Literally, let $H : \mathcal{H} \to \mathcal{H}$ be an operator of Hilbert space, or finite dimensional inner product space. Assume that $H$ has an eigenvector $\lambda$ with unit eigenvector $v$. Then $(H-\lambda)(\{v \}^{\perp}) \subseteq \{ v\}^{\perp}$ ( the orthogonal complement of $v$ ) and the restriction of $H-\lambda$ to $\{ v\}^{\perp}$ is invertible on that space? If this is not true in general, then when is true? How about the case that $H$ is self adjoint ( or normal )? I have been struggled with this for hours and not prove until now. Is there a counter example?
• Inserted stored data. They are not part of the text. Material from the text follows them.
DFT results

Formula & Symmetry & System & Theory & Remark & Result \\
\hline
Ni13RuO14 & R-3 & - & r2SCAN+U & - & max. atomic moment 1.66 μB; magnetization 0.09 T; energy change from FM to the most stable non-FM ordering -97 meV per magnetic atom \\
Ba3Si4 & No. 63 & - & DFT (r2SCAN) & - & bulk elastic modulus 35 GPa \\
Li4Sr4Sb3As & No. 6 & light: sun, lifetime: 1, gap: HSE06, bands: semilocal & HSE06, with r2SCAN's spin-orbit correction & - & computed cell absorber Eg 1.19 eV \\
ThMgSbN & No. 129 & - & r2SCAN, harmonic & - & r2SCAN-calculated lowest optical vibrational frequency at Γ (minus sign for imaginary modes) 49 cm⁻¹; r2SCAN wavenumber of the highest optical mode at Γ excluding the non-analytical term 488 cm⁻¹; lowest phonon frequency at cell-doubling wave vectors from r2SCAN (negative values denote imaginary modes) 26 cm⁻¹; wavenumber of the largest imaginary mode at the r²SCAN level (written as negative, 0 if absent) 0 cm⁻¹; highest phonon frequency calculated with r2SCAN 602 cm⁻¹; mean phonon wavenumber at the r²SCAN level 220 cm⁻¹ \\
ThTi2O6 & C2/m & - & r2SCAN+rVV10 & - & net magnetic moment μ 0.00 μ_B/atom \\
ZrZn3Al4 & No. 123 & - & DFT (r2SCAN) & - & crystallographic density Dx 5.12 g/cm^3; decomposition energy ΔEd (compound minus competing phases) 76 meV/atom; cohesive energy of the solid 3.25 eV atom⁻¹; Fermi-level density of states 0.36 per eV per atom \\
CdInO(BO3) & No. 62 & - & DFT (r2SCAN) & - & crystallographic density Dx 6.04 g/cm^3; decomposition energy ΔEd (compound minus competing phases) 2 meV/atom; cohesive energy of the solid 5.00 eV atom⁻¹ \\
AgAl7F24 & P-1 & no spin & r2SCAN0 & - & crystallographic density Dx 3.62 g/cm^3 \\
Ca2Zr3O8(001) & No. 12 & - & DFT (r2SCAN) & - & specific surface energy 0.96 J m-2 \\
InAl2As3 & No. 36 & Si_Al & the study of a defect (r2SCAN+rVV10, against HSE06's band edges) & - & ΔEf of the defect at midgap under optimal growth conditions for its formation 0.49 eV \\
CoPt3Cu(0001) & No. 160 & slab: large & DFT (r2SCAN) & - & hydrogen adsorption energy calculated with the r²SCAN functional -0.30 eV; ΔE_OOH* (r2SCAN) 4.31 eV; r2SCAN adsorption energy of H relative to that of OOH -4.61 eV \\
La3SbN & R-3m & - & DFT (r2SCAN) & - & modulus of rigidity 30 GPa; Young modulus 78 GPa \\
WMoP2N2 & No. 26 & - & hybrid DFT (HSE06) & - & enthalpy of formation -0.48 eV atom⁻¹ \\
ZnCN2 (zinc cyanamide) & No. 122 & - & a calculation of effective masses (r2SCAN on HSE06's structure, without spin-orbit coupling) & - & energy separation between the CBM and the opposite-spin conduction band edge 0.00 eV; interband spacing to the next-higher band at the electron band edge 1.06 eV; smallest separation ΔE_min to the next band for near-edge hole states 0.01 eV; hole effective mass in the lightest direction 1.12 mₑ; largest principal effective mass of holes 4.95 mₑ; absolute VBM offset between spin channels 0.00 eV \\
Ba3ScBi3 & No. 64 & H_i & the study of a defect (r2SCAN+rVV10, against HSE06's band edges) & - & ΔEf of the defect at midgap under optimal growth conditions for its formation 1.03 eV \\
Fe2Ni13Te & P4/mmm & - & DFT (r2SCAN) & - & enthalpy of formation -0.01 eV atom⁻¹ \\
Li2SiTe2Se & Cmc21 & - & the study of doping limits (r2SCAN, against HSE06's band edges) & - & n-type doping limit below the CBM 0.83 eV \\
Mo2Ni21B7 & No. 225 & - & DFT (r2SCAN) & - & crystallographic density Dx 8.75 g/cm^3; decomposition energy ΔEd (compound minus competing phases) 86 meV/atom; cohesive energy of the solid 5.24 eV atom⁻¹; Fermi-level density of states 0.81 per eV per atom \\
Fe2NiRu & Fm-3m & - & DFT (r2SCAN) & - & enthalpy of formation 0.01 eV atom⁻¹ \\
Nb2Bi2O & No. 139 & - & r2SCAN+rVV10 & - & net magnetic moment μ 0.00 μ_B/atom \\
CdS2 & Pbca & - & hybrid DFT (HSE06) & - & computed band gap 2.07 eV \\
neodymium dititanate pyrochlore & - & - & DFT (r2SCAN) & - & enthalpy of formation -3.55 eV atom⁻¹ \\
Mg2Zn(211) & No. 72 & - & DFT (r2SCAN) & - & specific surface energy 0.80 J m-2 \\
Ag3Ni2O6 & No. 193 & - & DFT (r2SCAN) & - & net magnetic moment μ 0.09 μ_B/atom \\
MgHgTe2 & P-4m2 & - & G₀W₀@r2SCAN, before the exciton & - & computed Eg (G0W0, no excitonic correction) 1.70 eV \\
Sr2MoO5 & No. 1 & - & hybrid DFT (HSE06) & - & computed lowest direct bandgap 3.62 eV; crystallographic density Dx 4.39 g/cm^3; decomposition energy ΔEd (compound minus competing phases) 45 meV/atom \\
Mn3Co4Al & No. 139 & - & DFT (r2SCAN) & - & E_form of the lowest-energy stoichiometric antisite pair -0.28 eV \\
HfV26C27 & No. 225 & - & DFT (r2SCAN) & - & enthalpy of formation -0.53 eV atom⁻¹ \\
Ag (silver) & No. 12 & - & DFT (PBEsol) & - & enthalpy of formation 0.07 eV atom⁻¹ \\
Yb4SiTe2(112) & No. 122 & - & DFT (r2SCAN) & may be polar & specific surface energy 0.71 J m-2 \\
MgZnHfO4 & No. 91 & - & r2SCAN+rVV10 & - & atomic volume 11.5 Å^3/atom \\
La3InSe6 & No. 36 & - & r2SCAN+rVV10 & - & net magnetic moment μ 0.00 μ_B/atom \\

full-Heusler MnFe2Si by LDA → density of states within about 0.2 eV of the Fermi energy 0.966 states/eV per atom, average band velocity magnitude at EF 1.400 10⁵ m/s, DOS spin polarization near EF 98.08 %, largest on-site spin moment 2.680 Bohr magnetons
intermetallic CsK2Au3Bi2 (space group R-3m, no. 166) by SevenNet-l3i5 (machine-learned potential) → K0 12 GPa
calcium niobium oxide CaNbO3 (space group R3c, no. 161) by PBEsol → density of states within about 0.2 eV of the Fermi energy 0.325 states/eV per atom, isotropic shear modulus μ (Hill approximation) 63.98 GPa, Young's modulus (Voigt–Reuss–Hill average) 170.1 GPa, C11 298.1 GPa, C12 147.1 GPa, C13 137.3 GPa
SrPbFeTaO6 (space group F-43m, no. 216) by PET-OMat-S (machine-learned potential) (remark: not the ground state) → longitudinal sound velocity vl (polycrystalline) 5.890 km s⁻¹, isotropic aggregate VS 3.178 km s⁻¹, ΘD (elastic) 453.9 K
cesium aluminum telluride CsAlTe2 (space group C2, no. 5) by HSE06 → calculated band-gap energy 3.0 eV
ordered In0.5Al0.5BAs2 (space group Pmm2, no. 25), on the lattice of InAlB2P4 by GW (G₀W₀@r2SCAN) → calculated band-gap energy 0.6 eV
ordered Al0.5In0.5OCl (space group Pmm2, no. 25) by rVV10 → softest optical mode frequency at q = 0 (negative if unstable) 69.89 cm⁻¹
In2AlNAs2 (space group P3m1, no. 156) by r2SCAN+SOC → volume per atom 22 Å³/atom
intermetallic TiV2 (space group I4/mmm, no. 139) by HSE06 → volume per atom 15 Å³/atom
ordered Si0.5Ge0.25Sn0.25 (space group Fmm2, no. 42), at 3 GPa by PET-OMat-S (machine-learned potential) → volume per atom 25 Å³/atom
ordered Ga0.2Al0.8P (space group I-4, no. 82) by PET-OMAD-S+D3(BJ) (machine-learned potential) → K0 87 GPa
Mg6SeTe5 (space group R3, no. 146), +3% biaxial strain in the (10-10) plane, other dimensions held by PET-OMat-S (machine-learned potential) → softest optical mode frequency at q = 0 (negative if unstable) 44.69 cm⁻¹
intermetallic InLuZn (space group P-62m, no. 189) by LDA → calculated band-gap energy 0.0 eV
intermetallic Sc2ZrIn (space group Pmm2, no. 25) by LDA → density of states within about 0.2 eV of the Fermi energy 0.956 states/eV per atom, average band velocity magnitude at EF 2.366 10⁵ m/s
Pd3Zn (space group P-6m2), on the lattice of Cu3Zn by r2SCAN → density of states within about 0.2 eV of the Fermi energy 0.654 states/eV per atom, average band velocity magnitude at EF 5.164 10⁵ m/s, ħω_p (directional average) 7.526 eV, intraband plasma frequency ωp (E ∥ ab) 7.994 eV, unscreened plasma frequency along c 6.489 eV, orientation-averaged ρλ product 6.830 10⁻¹⁶ Ω m²
yttrium scandium indium nitride YScIn2N4 (space group R-3m, no. 166), -0.8% uniaxial strain along [0001] by MACE-MPA-0 (machine-learned potential) → energy relative to the unstrained structure 0.479 meV atom⁻¹, uniaxial tensile stress (negative in compression) -1.464 GPa
BN (space group P-6m2) by rVV10 → volume per atom 9 Å³/atom [lab value: BN (F-43m): volume = 5.91 Å³/atom (diffraction)]
Ag2HfCl2Br4 (space group C2/m, no. 12) by PBEsol (remark: without LO-TO splitting) → top zone-centre optical mode 290 cm⁻¹
LiIn2SbTe2 (space group I-4m2, no. 119), +1.5% biaxial strain in the (110) plane, other dimensions held by r2SCAN → energy relative to the unstrained structure 3.053 meV atom⁻¹, average of the two in-plane principal stresses (tension taken as positive) 0.924 GPa
Ga2AsSb (space group P-4m2), +2.25% biaxial strain in the (001) plane by r2SCAN (remark: without LO-TO splitting) → top zone-centre optical mode 243 cm⁻¹
L12 NbRh3 by HSE06 → softest optical mode frequency at q = 0 (negative if unstable) 149.0 cm⁻¹
ordered Sc0.75In0.25N (space group Cmmm, no. 65) by PET-OMAD-S (machine-learned potential) → volume per atom 11 Å³/atom
Co4P4SeS3 (space group R3), +2.4% biaxial strain in the (10-10) plane by HSE06 → calculated smallest direct gap 2.151 eV
intermetallic WPt3Zn2 (space group P4/mmm, no. 123) by PET-OMat-S (machine-learned potential) (remark: without LO-TO splitting) → top zone-centre optical mode 197 cm⁻¹
ordered In0.5Ga2.5BSb4 (space group R3m, no. 160), -2% uniaxial strain along [11-20] by r2SCAN → energy relative to the unstrained structure 3.182 meV atom⁻¹, uniaxial tensile stress (negative in compression) -1.920 GPa
ordered Sn0.5Si0.5HfO4 (space group Immm, no. 71) by PBEsol → hole effective mass (harmonic mean over directions) 1.619 m_e, isotropic shear modulus μ (Hill approximation) 99.87 GPa, Young's modulus (Voigt–Reuss–Hill average) 260.4 GPa, VRH Poisson's ratio 0.304, longitudinal sound velocity vl (polycrystalline) 6.736 km s⁻¹
Cd2AsCl (space group I-42d) by PBEsol → K0 35 GPa
anatase-type TaNO by optB88-vdW → E − E(P21/c) 90.60 meV atom⁻¹
intermetallic Ir2CoAl3 (space group P-3m1, no. 164) by SevenNet-l3i5 (machine-learned potential) → softest optical mode frequency at q = 0 (negative if unstable) 115.9 cm⁻¹
D03-ordered Fe3Al, +3.6% biaxial strain in the (111) plane, other dimensions held by PBEsol → magnetic moment 1.5 μ_B/atom [lab value: unstrained Fe3Al (Fm-3m): saturation moment per atom = 1.3 μB]
intermetallic Pd3Pt3Ag2 (space group P2/m, no. 10) by HSEsol → density of states within about 0.4 eV of the Fermi energy 0.690 states/eV per atom, max. Γ phonon freq. (computed cell) 228.6 cm⁻¹, Pt3Ag–Pd3Ag mixing energy (R-3m endmembers as reference) -16.47 meV atom⁻¹
Hf2SnTe3H6 (space group Cm, no. 8) by PET-OMAD-S (machine-learned potential) → isotropic shear modulus μ (Hill approximation) 30.70 GPa, Young's modulus (Voigt–Reuss–Hill average) 79.91 GPa, VRH Poisson's ratio 0.301, longitudinal sound velocity vl (polycrystalline) 3.602 km s⁻¹, isotropic aggregate VS 1.921 km s⁻¹, ΘD (elastic) 262.7 K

P.s. My question originates from following argument in Folland, Quantum field theory, a tourist guide for mathematician, p.127 :
Why the underlined statement is true?
Can anyone help?
The statement is true if $H$ is a normal operator on a finite-dimensional Hilbert space and $\lambda$ is a simple eigenvalue, i.e. the null space of $H - \lambda$ is one-dimensional. Counterexamples when $H$ is not normal or $\lambda$ is not simple are easy to find on $2 \times 2$ matrices.
If the Hilbert space is infinite-dimensional, it can happen that the inverse of the restriction of $H-\lambda$ to $\{v\}^\perp$ is unbounded, so in that sense this restriction is not "invertible".